▸ **TASK PROMPT**: Quote exactly the lines from the start of the entries to the one with "According to DFT (r2SCAN), orthorhombic", both ends included.

▸ **MATERIAL FOR THIS EXERCISE**:
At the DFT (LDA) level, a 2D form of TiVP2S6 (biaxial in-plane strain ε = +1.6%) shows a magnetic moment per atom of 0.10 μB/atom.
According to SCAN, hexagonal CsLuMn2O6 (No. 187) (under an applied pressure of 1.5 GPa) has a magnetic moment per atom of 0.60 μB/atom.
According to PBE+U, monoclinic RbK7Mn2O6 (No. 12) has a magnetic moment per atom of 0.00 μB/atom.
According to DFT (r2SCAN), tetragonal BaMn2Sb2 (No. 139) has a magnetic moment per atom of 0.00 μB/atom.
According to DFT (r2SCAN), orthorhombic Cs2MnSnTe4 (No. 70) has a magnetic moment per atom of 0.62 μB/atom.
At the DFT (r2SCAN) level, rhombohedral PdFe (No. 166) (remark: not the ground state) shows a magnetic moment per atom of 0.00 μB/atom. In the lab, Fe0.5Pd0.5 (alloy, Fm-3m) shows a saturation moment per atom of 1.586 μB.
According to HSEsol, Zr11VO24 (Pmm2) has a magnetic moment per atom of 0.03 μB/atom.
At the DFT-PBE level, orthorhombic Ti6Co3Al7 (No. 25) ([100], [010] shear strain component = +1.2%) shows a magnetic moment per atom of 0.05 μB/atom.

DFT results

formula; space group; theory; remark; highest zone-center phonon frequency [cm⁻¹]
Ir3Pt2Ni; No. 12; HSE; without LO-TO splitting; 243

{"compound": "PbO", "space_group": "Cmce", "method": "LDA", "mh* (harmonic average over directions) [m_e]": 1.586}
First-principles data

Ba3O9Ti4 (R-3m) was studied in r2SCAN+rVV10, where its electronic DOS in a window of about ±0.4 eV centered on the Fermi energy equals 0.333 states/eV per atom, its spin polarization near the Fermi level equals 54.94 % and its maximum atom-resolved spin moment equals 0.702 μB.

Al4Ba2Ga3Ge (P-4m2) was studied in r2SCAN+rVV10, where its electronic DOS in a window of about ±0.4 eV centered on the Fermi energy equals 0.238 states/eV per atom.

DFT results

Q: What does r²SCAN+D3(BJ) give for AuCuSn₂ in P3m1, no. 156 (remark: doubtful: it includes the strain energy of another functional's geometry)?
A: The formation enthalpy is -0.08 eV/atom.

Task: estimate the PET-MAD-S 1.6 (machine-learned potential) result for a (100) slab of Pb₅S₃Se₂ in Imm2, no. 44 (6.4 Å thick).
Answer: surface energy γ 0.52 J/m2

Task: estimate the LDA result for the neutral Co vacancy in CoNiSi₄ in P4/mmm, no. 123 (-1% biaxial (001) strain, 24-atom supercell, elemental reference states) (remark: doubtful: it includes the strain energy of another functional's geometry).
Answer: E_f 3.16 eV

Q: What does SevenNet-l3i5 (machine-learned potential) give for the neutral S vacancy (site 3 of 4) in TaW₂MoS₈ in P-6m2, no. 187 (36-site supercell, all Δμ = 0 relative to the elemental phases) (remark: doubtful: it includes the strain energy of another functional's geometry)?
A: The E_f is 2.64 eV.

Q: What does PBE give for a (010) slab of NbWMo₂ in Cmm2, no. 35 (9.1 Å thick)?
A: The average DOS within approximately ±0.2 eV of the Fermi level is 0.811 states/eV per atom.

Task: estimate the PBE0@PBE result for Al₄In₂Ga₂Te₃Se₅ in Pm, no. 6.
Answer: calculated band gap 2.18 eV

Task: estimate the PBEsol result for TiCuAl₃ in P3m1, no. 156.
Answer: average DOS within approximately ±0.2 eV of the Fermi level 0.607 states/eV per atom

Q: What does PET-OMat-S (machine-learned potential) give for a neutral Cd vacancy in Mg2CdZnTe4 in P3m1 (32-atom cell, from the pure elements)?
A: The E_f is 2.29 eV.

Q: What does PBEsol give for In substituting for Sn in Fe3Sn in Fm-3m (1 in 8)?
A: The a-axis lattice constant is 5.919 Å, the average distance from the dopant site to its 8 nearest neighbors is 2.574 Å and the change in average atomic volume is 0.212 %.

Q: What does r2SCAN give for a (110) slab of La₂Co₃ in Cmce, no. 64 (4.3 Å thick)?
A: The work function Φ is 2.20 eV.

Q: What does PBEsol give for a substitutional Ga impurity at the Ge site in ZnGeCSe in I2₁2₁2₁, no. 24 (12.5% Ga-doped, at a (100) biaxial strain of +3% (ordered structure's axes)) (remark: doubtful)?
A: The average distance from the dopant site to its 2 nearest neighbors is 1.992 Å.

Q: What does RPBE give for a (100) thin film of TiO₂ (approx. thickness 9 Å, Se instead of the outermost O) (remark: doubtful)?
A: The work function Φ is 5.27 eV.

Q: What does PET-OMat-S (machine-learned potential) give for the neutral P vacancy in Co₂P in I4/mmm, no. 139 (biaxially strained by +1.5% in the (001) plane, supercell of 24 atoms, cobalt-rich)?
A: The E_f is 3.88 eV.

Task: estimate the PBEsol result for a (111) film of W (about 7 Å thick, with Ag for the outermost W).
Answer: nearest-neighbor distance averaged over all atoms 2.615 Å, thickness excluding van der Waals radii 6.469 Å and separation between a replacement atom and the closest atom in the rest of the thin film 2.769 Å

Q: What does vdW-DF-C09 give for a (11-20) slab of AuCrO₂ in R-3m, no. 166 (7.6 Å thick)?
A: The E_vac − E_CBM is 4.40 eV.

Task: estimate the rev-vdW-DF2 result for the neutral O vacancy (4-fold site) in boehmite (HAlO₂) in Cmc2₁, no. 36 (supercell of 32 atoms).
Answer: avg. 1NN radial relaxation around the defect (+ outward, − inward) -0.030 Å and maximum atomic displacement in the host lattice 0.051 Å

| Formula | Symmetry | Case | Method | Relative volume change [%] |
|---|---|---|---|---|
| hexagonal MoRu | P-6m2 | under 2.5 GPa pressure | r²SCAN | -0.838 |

▸ **EXERCISE RESULT**:
At the DFT (LDA) level, a 2D form of TiVP2S6 (biaxial in-plane strain ε = +1.6%) shows a magnetic moment per atom of 0.10 μB/atom.
According to SCAN, hexagonal CsLuMn2O6 (No. 187) (under an applied pressure of 1.5 GPa) has a magnetic moment per atom of 0.60 μB/atom.
According to PBE+U, monoclinic RbK7Mn2O6 (No. 12) has a magnetic moment per atom of 0.00 μB/atom.
According to DFT (r2SCAN), tetragonal BaMn2Sb2 (No. 139) has a magnetic moment per atom of 0.00 μB/atom.
According to DFT (r2SCAN), orthorhombic Cs2MnSnTe4 (No. 70) has a magnetic moment per atom of 0.62 μB/atom.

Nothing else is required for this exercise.